Six and 8-year-old siblings who last year returned from school to their New Sharon home to find their parents had overdosed on heroin and who last month were removed from that home after it was raided as an alleged meth lab have now been removed from their grandmother’s home in Standish after it, too, was raided as the site of an alleged methamphetamine manufacturing operation.

Maine Drug Enforcement Administration agents searched the home at 1 Woodland Ave. in Standish last weekend after Cumberland County sheriff’s deputies who responded to a family disturbance on Saturday saw what they suspected to be a meth laboratory in the home on Saturday, state police spokesman Steve McCausland said in a press release Monday.

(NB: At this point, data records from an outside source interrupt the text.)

Computed values

- LaCoO2S [Pmm2]: CHGNet 0.3.0 (machine-learned potential) (remark: doubtful: it relaxed to a cell whose proportions differ from the given one's by over 8%) cell volume per atom 16.1 Å^3/atom
- ScLaSb [I4/mmm, No. 139]: DFT-PBEsol E$_{f}$ -0.91 eV/atom
- ScYSi$_{2}$O$_{7}$ [C2, No. 5], -1% [100] uniaxial strain: PBE+D3(BJ)-ATM elastic strain energy 0.834 meV per atom, σ (uniaxial, tension positive) -2.228 GPa
- ordered Sn$_{0.25}$Ge$_{0.75}$O$_{2}$ [C2/m, No. 12]: DFT-PBEsol average electron effective mass 0.23 m_0
- cubic BaTiO3 [Pm-3m]: PBE0 calculated direct band gap 3.942 eV; vs experiment: band gap 3.41 eV (thermal gap from high-temperature equilibrium conductivity (above 600 C), conductivity minimum vs PO2)
- Sn$_{4}$InPdAu$_{2}$ [P2/m, No. 10], biaxially strained by +1.5% in the (001) plane: DFT (r2SCAN) lattice parameter a 5.673 Å, b-axis length 4.435 Å, unit cell dimension c 7.631 Å, crystal density 9.436 g/cm³, avg. NN distance r$_{NN}$ 2.775 Å, shortest center-to-vertex distance in the Pd coordination polyhedron 2.706 Å
- CsSrBr3 [Pnma], -2.25% uniaxial strain along [010]: PET-OMAD-S (machine-learned potential) elastic strain energy 1.519 meV per atom, σ (uniaxial, tension positive) -0.553 GPa
- EuNbO3 [Pm-3m]: DFT-PBEsol cell volume per atom 12.8 Å^3/atom; vs experiment: EuNbO3 (Imma): volume 12.92 Å³/atom (90 K, diffraction)
- ZnCd$_{3}$S$_{2}$Se$_{2}$ [Cm, No. 8]: DFT-PBEsol cell volume per atom 25.0 Å^3/atom
- GaAl$_{2}$NAs$_{2}$ [P3m1, No. 156], at the lattice parameters of Al$_{2}$GaNP$_{2}$: DFT-PBEsol density of states within about 0.2 eV of the Fermi energy 0.090 states/eV per atom
- TaBiBa$_{2}$O$_{6}$ [Pmm2, No. 25]: PET-OMAD-S (machine-learned potential) cell volume per atom 17.4 Å^3/atom
- PbHfO3 [I4/mcm]: DFT-PBE cell volume per atom 14.1 Å^3/atom; vs experiment: PbHfO3 (Pbam): volume 13.97 Å³/atom (diffraction)
- AlF$_{3}$ [Pm-3m, No. 221]: DFT-PBEsol calculated band gap 7.56 eV; vs experiment: AlF3 (R-3c): band gap 11.0 eV (approximate value)
- ordered Ge$_{0.25}$Si$_{0.75}$O$_{2}$ [P-4, No. 81], +3% [100] uniaxial strain: DFT-PBEsol elastic strain energy 1.956 meV per atom, σ (uniaxial, tension positive) 1.776 GPa
- sinoite (Si$_{2}$N$_{2}$O), biaxially strained by +1.5% in the (010) plane: DFT (r2SCAN) average electron effective mass 0.44 m_0
- Mg3AsH3 [Pm-3m]: PET-OMat-S (machine-learned potential) (remark: without LO-TO splitting) highest optical phonon frequency at Γ 627 cm⁻¹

Co2Ga2Se5 (P-3m1), on the lattice of Mn2Ga2Se5
functional: HSEsol
calculated bandgap energy: 0.00 eV

Ga$_4$CuRu$_3$ (R-3m, #166)
functional: MS-PBEl
calculated bandgap energy: 0.00 eV

C$_{12}$H$_4$I$_4$Se$_2$S$_4$ (P-1, #2)
functional: MS1
calculated bandgap energy: 0.00 eV

ZrHfBa$_2$F$_{12}$ (C222, #21)
functional: DFT (r2SCAN)
calculated bandgap energy: 7.20 eV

Calculated properties

r2SCAN+D3(BJ) gives WMoS₃Te [P3m1] a computed Eg of 0.18 eV.

r2SCAN+D4 gives copper thiophosphate (Cu₃PS₄) [I-42m] a computed Eg of 1.26 eV.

- CdBeTe2 (I-42d): r2SCAN+rVV10 with HSE06 band edges p-type doping limit above the VBM -0.61 eV, n-type doping limit below the CBM 0.87 eV
- Ba1 Mg1 O7 Te2 (Ama2): r2SCAN with HSE06 band edges (remark: only lower bounds) p-type doping limit above the VBM 1.45 eV, n-type doping limit below the CBM 0.14 eV
- olivine-type Mg2SiS4: r2SCAN with HSE06 band edges p-type doping limit above the VBM 0.18 eV, n-type doping limit below the CBM 0.96 eV
- Al2 Mg1 O6 Ti1 (R3): r2SCAN with HSE06 band edges p-type doping limit above the VBM 2.40 eV, n-type doping limit below the CBM 1.05 eV
- Bi1 Cs1 F6 (R-3): r2SCAN with HSE06 band edges (remark: only lower bounds) p-type doping limit above the VBM 0.98 eV
- Mg2Cd3TeS4 (I-4m2): r2SCAN+rVV10 with HSE06 band edges p-type doping limit above the VBM -0.40 eV, n-type doping limit below the CBM -0.17 eV
- TaI2Cl3 (P-1): r2SCAN+rVV10 with HSE06 band edges (remark: only lower bounds) p-type doping limit above the VBM 0.32 eV, n-type doping limit below the CBM -1.12 eV
- As1 Cd1 Na1 (Pnma): r2SCAN with HSE06 band edges p-type doping limit above the VBM -0.72 eV, n-type doping limit below the CBM -0.75 eV
- In2 Se1 Te3 Zn1 (P1): r2SCAN+rVV10 with HSE06 band edges p-type doping limit above the VBM 0.64 eV, n-type doping limit below the CBM 0.25 eV
- nowackiite (Cu6Zn3As4S12): r2SCAN with HSE06 band edges p-type doping limit above the VBM -0.11 eV, n-type doping limit below the CBM 1.35 eV
- C19H9F6O3P (R-3c): r2SCAN+rVV10 with HSE06 band edges p-type doping limit above the VBM 0.21 eV
- B1 CaSe: r2SCAN+rVV10 with HSE06 band edges p-type doping limit above the VBM -0.66 eV, n-type doping limit below the CBM -1.30 eV
- kesterite Cu2ZnSnSe4 (I-4): r2SCAN with HSE06 band edges p-type doping limit above the VBM 0.12 eV, n-type doping limit below the CBM 0.17 eV
- Ca1 F2 Na2 O7 Si2 Zr1 (P21/c): r2SCAN with HSE06 band edges p-type doping limit above the VBM 2.48 eV
- Ga2 O6 Sr3 (I4/mmm): r2SCAN with HSE06 band edges p-type doping limit above the VBM 0.74 eV, n-type doping limit below the CBM -0.09 eV
- ordered Mg0.2Cd0.8Se (I-4): r2SCAN+rVV10 with HSE06 band edges p-type doping limit above the VBM 0.01 eV, n-type doping limit below the CBM -0.67 eV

In the weekend raid, agents arrested Timothy Schoubroek, 32, and Tressa Sprague, 35, both of Standish, and found that five children were living at the home with their grandmother, who owned the home, McCausland said.

The five children in the grandmother’s care were removed by state officials after the raid. The five who were removed included the 6- and 8-year-old children who had previously been taken from their home in New Sharon after their parents were arrested on charges of manufacturing methamphetamine. The arrests of Daniel Villacci, 28, and Tabatha Schoubroek, 30, were made following an investigation launched when Farmington fire officials said they saw what they believed to be evidence of a meth lab in the building while battling a fire in the structure. Villacci and Tabatha Schoubroek were arrested and the children removed from the New Sharon residence.

The Standish property is owned by Bonita Logan, formerly known as Bonita Schoubroek, according to the Standish assessors’ database and documents recorded at the Cumberland County Registry of Deeds.

In the Standish raid, Timothy Schoubroek and Sprague were charged with manufacturing methamphetamine and violating bail conditions in a pending theft case. McCausland said in a statement that the couple may face charges of endangering the welfare of a child because there were children present in a building where illegal drugs were being manufactured.

After the March raid in New Sharon, Tabatha Schoubroek and Villacci were charged with endangering the welfare of a child. McCausland at the time described the situation as “horrific” and a “tragedy waiting to happen.” Villacci was ordered held on $50,000 bail in that case, and Tabatha Schoubroek was ordered held on $40,000 surety or $20,000 cash bail .

In April 2014, Villacci and Tabatha Schoubroek were charged with possession of heroin after the children came home from school and found the couple unconscious and unresponsive. One of the children called a relative who called 911 and summoned assistance. State police said at the time that the couple had overdosed on heroin.

The Standish raid was the 11th time a suspected methamphetamine manufacturing operation has been raided this year, McCausland said.